WHAT THE TASK ASKS. When the line containing "One point defect" is reached, include it and end there; set down verbatim every line before it, starting at the top of the records.

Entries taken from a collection
● ● ● ● ● ● ●

Relaxed structures: TiCrCo2

One point defect at a time was put into TiCrCo2: Cr vacancy; Co vacancy. The perfect cell has 32 atoms. Its lattice was held, and the atoms relaxed.

A neutral Cr vacancy in TiCrCo2 (P4/mmm), 32-atom cell, spin-polarized, relaxed in r2SCAN (doubtful):
{"group": "I4/mmm", "cell": {"a": 8.174, "c": 11.885}, "sites": [["Co", "16n", 0, 0.2509, 0.1236], ["Co", "16n", 0, 0.2522, 0.3715], ["Cr", "2a", 0, 0, 0], ["Cr", "4c", 0, 0.5, 0], ["Cr", "4d", 0, 0.5, 0.25], ["Cr", "4e", 0, 0, 0.2485], ["Ti", "8f", 0.25, 0.25, 0.25], ["Ti", "8h", 0.2428, 0.2428, 0.5]]}

A neutral Cr vacancy in TiCrCo2 (P4/mmm), 32-atom cell, spin-polarized, relaxed in PBEsol:
{"group": "I4/mmm", "cell": {"a": 8.037, "c": 11.824}, "sites": [["Co", "16n", 0, 0.2497, 0.1218], ["Co", "16n", 0, 0.2498, 0.3709], ["Cr", "2a", 0, 0, 0], ["Cr", "4c", 0, 0.5, 0], ["Cr", "4d", 0, 0.5, 0.25], ["Cr", "4e", 0, 0, 0.2475], ["Ti", "8f", 0.25, 0.25, 0.25], ["Ti", "8h", 0.2406, 0.2406, 0.5]]}

A neutral Co vacancy in TiCrCo2 (P4/mmm), 32-atom cell, spin-polarized, relaxed in r2SCAN (doubtful):
{"group": "Immm", "cell": {"a": 8.174, "b": 8.174, "c": 11.885}, "sites": [["Co", "2b", 0, 0.5, 0.5], ["Co", "2c", 0, 0, 0.5], ["Co", "2d", 0, 0.5, 0], ["Co", "4i", 0, 0, 0.2549], ["Co", "4j", 0, 0.5, 0.252], ["Co", "8k", 0.25, 0.25, 0.25], ["Co", "8n", 0.2448, 0.2478, 0.5], ["Cr", "8l", 0, 0.2454, 0.1217], ["Cr", "8l", 0, 0.2528, 0.3744], ["Ti", "8m", 0.2389, 0, 0.1214], ["Ti", "8m", 0.2488, 0.5, 0.1258]]}

A neutral Co vacancy in TiCrCo2 (P4/mmm), 32-atom cell, spin-polarized, relaxed in PBEsol:
{"group": "Immm", "cell": {"a": 8.037, "b": 8.037, "c": 11.824}, "sites": [["Co", "2b", 0, 0.5, 0.5], ["Co", "2c", 0, 0, 0.5], ["Co", "2d", 0, 0.5, 0], ["Co", "4i", 0, 0, 0.2559], ["Co", "4j", 0, 0.5, 0.253], ["Co", "8k", 0.25, 0.25, 0.25], ["Co", "8n", 0.2446, 0.2462, 0.5], ["Cr", "8l", 0, 0.2442, 0.1207], ["Cr", "8l", 0, 0.2533, 0.3743], ["Ti", "8m", 0.2366, 0, 0.1211], ["Ti", "8m", 0.2479, 0.5, 0.1262]]}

● ● ● ● ● ● ●

RESPONSE TO THE TASK.
Relaxed structures: TiCrCo2

One point defect at a time was put into TiCrCo2: Cr vacancy; Co vacancy. The perfect cell has 32 atoms. Its lattice was held, and the atoms relaxed.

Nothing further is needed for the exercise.